With age comes wisdom—don’t be afraid to make this obvious during interviews and in your resume. “Lose the modesty and sell your brand through a factual accounting of your accomplishments and the strengths you bring to the workplace,” Frankel says. “You have to go into every single interview prepared. You need to go in there having done your research about the company and the field, and really having done your homework in terms of your own self-assessment—what you bring to the job, what you uniquely bring to the company, and you need to be able to speak factually about all of that.
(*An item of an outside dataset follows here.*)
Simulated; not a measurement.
{"formula": "Hf3Zr3RhBi2", "space_group": "P-62m", "property": "orbital make-up of the electronic states", "method": {"name": "r²SCAN, with Löwdin's projections of the states", "program": "our DFT code", "known_error": "In our tests on 61 crystals, our DFT code and VASP agreed within 0.05 eV on a centre and 1 point on a share nine times in ten, but another choice of orbitals often changes a share by 10 to 60% of itself, and typically moves a centre by 0.1 eV, or by 0.3 for an early metal's d and 0.7 for a metal's p."}, "notes": ["Our DFT code projects the states on free atoms' orbitals, made orthogonal by Löwdin's method, and our own script averages over energy, so counts and shares are approximate.", "A shell's centre is the mean energy of the middle 80% of its filled states, over all its element's atoms, and its marks are the means around their 10% and 90% points. Its count includes its share of the bonds, so a formally empty shell has one too.", "Energies are from the Fermi level, and states are counted down to −12 eV, or −17 for Hf 5d, Zr 4d, Bi 6s and Bi 6p. A shell may have gaps between its marks, so its centre is a mean and needn't be a level. Weight in a distant band can pull a mark far out, and the centre too.", "Densities of states are of both spins, and are converged to about 5%, except beside narrow peaks and in dips. Those at the Fermi level are averaged over about 0.1 eV, so beside a steep edge they take in its tail.", "The rest of the states lies in shells that aren't named, such as most elements' outer s, or in no orbital, as between the atoms. Most metals' empty p shells aren't projected on, so their neighbours' counts and shares take in part of that weight.", "These states are calculated without spin–orbit coupling, which would split Bi 6p and Hf 5d."], "structure": {"cell": {"a": 7.928, "c": 3.67}, "sites": [["Hf", "3f", 0.2417, 0, 0], ["Zr", "3g", 0.6009, 0, 0.5], ["Rh", "1b", 0, 0, 0.5], ["Bi", "2c", "1/3", "2/3", 0]], "relaxed_in": "r²SCAN", "starting_structure": "a calculated one from the Open Quantum Materials Database"}, "values": {"filled_shells": {"Hf 5d": {"electrons_per_atom": 3.0, "centre_eV": -1.89, "lower_mark_eV": -4.3, "upper_mark_eV": -0.3}, "Zr 4d": {"electrons_per_atom": 3.2, "centre_eV": -1.7, "lower_mark_eV": -4.8, "upper_mark_eV": -0.3}, "Rh 4d": {"electrons_per_atom": 8.2, "centre_eV": -3.35, "lower_mark_eV": -4.2, "upper_mark_eV": -1.9}, "Bi 6s": {"electrons_per_atom": 1.6, "centre_eV": -11.86, "lower_mark_eV": -12.5, "upper_mark_eV": -9.6}, "Bi 6p": {"electrons_per_atom": 3.6, "centre_eV": -3.64, "lower_mark_eV": -5.2, "upper_mark_eV": -1.5}}, "states_at_the_fermi_level_per_eV_per_atom": 0.6, "mean_states_per_eV_per_atom_in_ranges_from_the_fermi_level": {"−1.5 to 0 eV": 0.95, "−0.3 to 0 eV": 0.74, "0 to 0.3 eV": 0.55, "0 to 1.5 eV": 0.69}, "shares_at_the_fermi_level_percent": {"Zr 4d": 45, "Hf 5d": 38, "Rh 4d": 6, "Bi 6p": 2, "the rest": 9}, "states_at_the_fermi_level_per_eV_per_atom_of_its_element": {"Hf 5d": 0.69, "Zr 4d": 0.82, "Rh 4d": 0.33, "Bi 6s": 0.006, "Bi 6p": 0.043}}, "ground_state": {"method": "r²SCAN", "program": "our DFT code", "energy_above_hull_meV_per_atom": 0, "magnetic_order": "none"}, "notes_on_the_results": {"notes": ["Within 1.5 eV of the Fermi level the density of states, per eV and atom and averaged over about 0.1 eV, is highest (1.25) at −1.20 eV. It stays above half of that from −1.38 to −0.03 eV. Within 1.5 eV of the Fermi level it is lowest (0.52) at +0.80 eV."]}, "run_times": {"this_property": ["Our DFT code, r²SCAN single point with density of states (9 atoms, 250 k-points, 1,800-point k-mesh for the density of states): 36 s on 16 vCPUs (AMD EPYC)."]}}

So don’t be thinking that you’re bragging. … Chance favors the prepared mind. … If you go in prepared, you’re already going to stand out against probably 90 percent of the people who interviewed.”
The time to find your next job is as soon as you get a job. “You need to be networking all the time, whether you have a good job or your own enterprise,” Frankel advises. "What we saw happen when the economic downturn came a few years ago, was the people who went back to work quickly were the people who had the greatest networks in place."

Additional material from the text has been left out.